Thread: Documentation bug in 8.3?

Documentation bug in 8.3?

From
Bruce Momjian
Date:
Reading through the text search data type docs:

    http://www.postgresql.org/docs/8.3/static/datatype-textsearch.html#DATATYPE-TSVECTOR

it says:

    Optionally, integer position(s) can be attached to any or all of the
    lexemes:

    SELECT 'a:1 fat:2 cat:3 sat:4 on:5 a:6 mat:7 and:8 ate:9 a:10 fat:11
    rat:12'::tsvector;
                                      tsvector
    -------------------------------------------------------------------------------

     'a':1,6,10 'on':5 'and':8 'ate':9 'cat':3 'fat':2,11 'mat':7 'rat':12
    'sat':4

    A position normally indicates the source word's location in the
    document.
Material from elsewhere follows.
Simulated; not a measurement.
{"formula": "K4CdZnGe2", "space_group": "C2/m", "property": "spin–orbit splittings at the band edges", "method": {"name": "r²SCAN with spin–orbit coupling", "program": "dft", "known_error": "In our tests on 11 semiconductors with no atom heavier than tellurium, r²SCAN's split-off energies were typically 5% under the measured ones (in Carrier and Wei, arXiv:cond-mat/0403409), while its gaps are usually too narrow, and its spin splittings have had only one test against measurement (Sakano et al., arXiv:1205.3005)."}, "notes": ["The bands, and so the gap, were made self-consistent with spin–orbit coupling, with no atom moved.", "The crystal has an inversion, which with time reversal keeps every level twofold, so no band's spins are split.", "Coordinates of k are in the reciprocal axes of the conventional cell."], "caution": "The crystal's structure or ground state is in some doubt; see the notes after the results.", "structure": {"cell": {"a": 7.998, "b": 10.484, "c": 6.16, "beta": 91.17}, "sites": [["K", "8j", 0.1403, 0.3301, 0.7487], ["Cd", "2a", 0, 0, 0], ["Zn", "2c", 0, 0, 0.5], ["Ge", "4i", 0.2463, 0, 0.734]], "relaxed_in": "r²SCAN", "starting_structure": "a calculated one from the Open Quantum Materials Database"}, "values": {"r²SCAN_gap_without_the_coupling_eV": 0.37, "r²SCAN_gap_with_the_coupling_eV": 0.37, "valence_top_at": "zone-boundary point k = (0, 1, 0)", "conduction_bottom_at": "near k = (0.08, 0, −0.02)", "valence_spin_splitting_meV": 0, "valence_spin_splitting_coefficient_α_eV_Å": 0, "conduction_spin_splitting_meV": 0, "conduction_spin_splitting_coefficient_α_eV_Å": 0}, "ground_state": {"method": "r²SCAN", "program": "dft", "energy_above_hull_meV_per_atom": 2, "magnetic_order": "none"}, "notes_on_the_results": {"notes": ["Without the coupling, neither edge is a threefold level that lies clear of the other bands, so no split-off energy is given.", "The remaining notes are on the crystal's structure and ground state.", "In r²SCAN, a gap as narrow as this crystal's is often half the real one, or less."]}, "run_times": {"this_property": ["r²SCAN+SOC single point with band energies (8 atoms, 64 k-points, with a search for the band edges over many further k-points): 13 s on 16 vCPUs (AMD EPYC)."]}}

Positional information can be used for proximity ranking.
    Position values can range from 1 to 16383; larger numbers are silently
    clamped to 16383. Duplicate position entries are discarded.
                      ----------------------------------------

However in my testing of 8.3 duplicate position entries are not
discarded:

    test=> SELECT 'a:1 b:1'::tsvector;
      tsvector
    -------------
     'a':1 'b':1
    (1 row)

--
  Bruce Momjian  <bruce@momjian.us>        http://momjian.us
  EnterpriseDB                             http://postgres.enterprisedb.com

  + If your life is a hard drive, Christ can be your backup. +

Re: Documentation bug in 8.3?

From
Tom Lane
Date:
Bruce Momjian <bruce@momjian.us> writes:
>     clamped to 16383. Duplicate position entries are discarded.
>                       ----------------------------------------

> However in my testing of 8.3 duplicate position entries are not
> discarded:

>     test=> SELECT 'a:1 b:1'::tsvector;
>       tsvector
>     -------------
>      'a':1 'b':1
>     (1 row)

Those aren't duplicates, because they're not attached to the same
lexeme.  The comment is talking about this behavior:

regression=# SELECT 'a:1 a:1'::tsvector;
 tsvector
----------
 'a':1
(1 row)

regression=# SELECT 'a:1,2,1'::tsvector;
 tsvector
----------
 'a':1,2
(1 row)

            regards, tom lane

Re: Documentation bug in 8.3?

From
Bruce Momjian
Date:
Tom Lane wrote:
> Bruce Momjian <bruce@momjian.us> writes:
> >     clamped to 16383. Duplicate position entries are discarded.
> >                       ----------------------------------------
>
> > However in my testing of 8.3 duplicate position entries are not
> > discarded:
>
> >     test=> SELECT 'a:1 b:1'::tsvector;
> >       tsvector
> >     -------------
> >      'a':1 'b':1
> >     (1 row)
>
> Those aren't duplicates, because they're not attached to the same
> lexeme.  The comment is talking about this behavior:
>
> regression=# SELECT 'a:1 a:1'::tsvector;
>  tsvector
> ----------
>  'a':1
> (1 row)
>
> regression=# SELECT 'a:1,2,1'::tsvector;
>  tsvector
> ----------
>  'a':1,2
> (1 row)

OK, thanks.  I will clarify the documentation.  Patch attached and
applied.

--
  Bruce Momjian  <bruce@momjian.us>        http://momjian.us
  EnterpriseDB                             http://postgres.enterprisedb.com

  + If your life is a hard drive, Christ can be your backup. +
Index: doc/src/sgml/datatype.sgml
===================================================================
RCS file: /cvsroot/pgsql/doc/src/sgml/datatype.sgml,v
retrieving revision 1.222
diff -c -c -r1.222 datatype.sgml
*** doc/src/sgml/datatype.sgml    2 Jan 2008 19:53:13 -0000    1.222
--- doc/src/sgml/datatype.sgml    12 Jan 2008 21:50:51 -0000
***************
*** 3330,3336 ****
       document.  Positional information can be used for
       <firstterm>proximity ranking</firstterm>.  Position values can
       range from 1 to 16383; larger numbers are silently clamped to 16383.
!      Duplicate position entries are discarded.
      </para>

      <para>
--- 3330,3336 ----
       document.  Positional information can be used for
       <firstterm>proximity ranking</firstterm>.  Position values can
       range from 1 to 16383; larger numbers are silently clamped to 16383.
!      Duplicate positions for the same lexeme are discarded.
      </para>

      <para>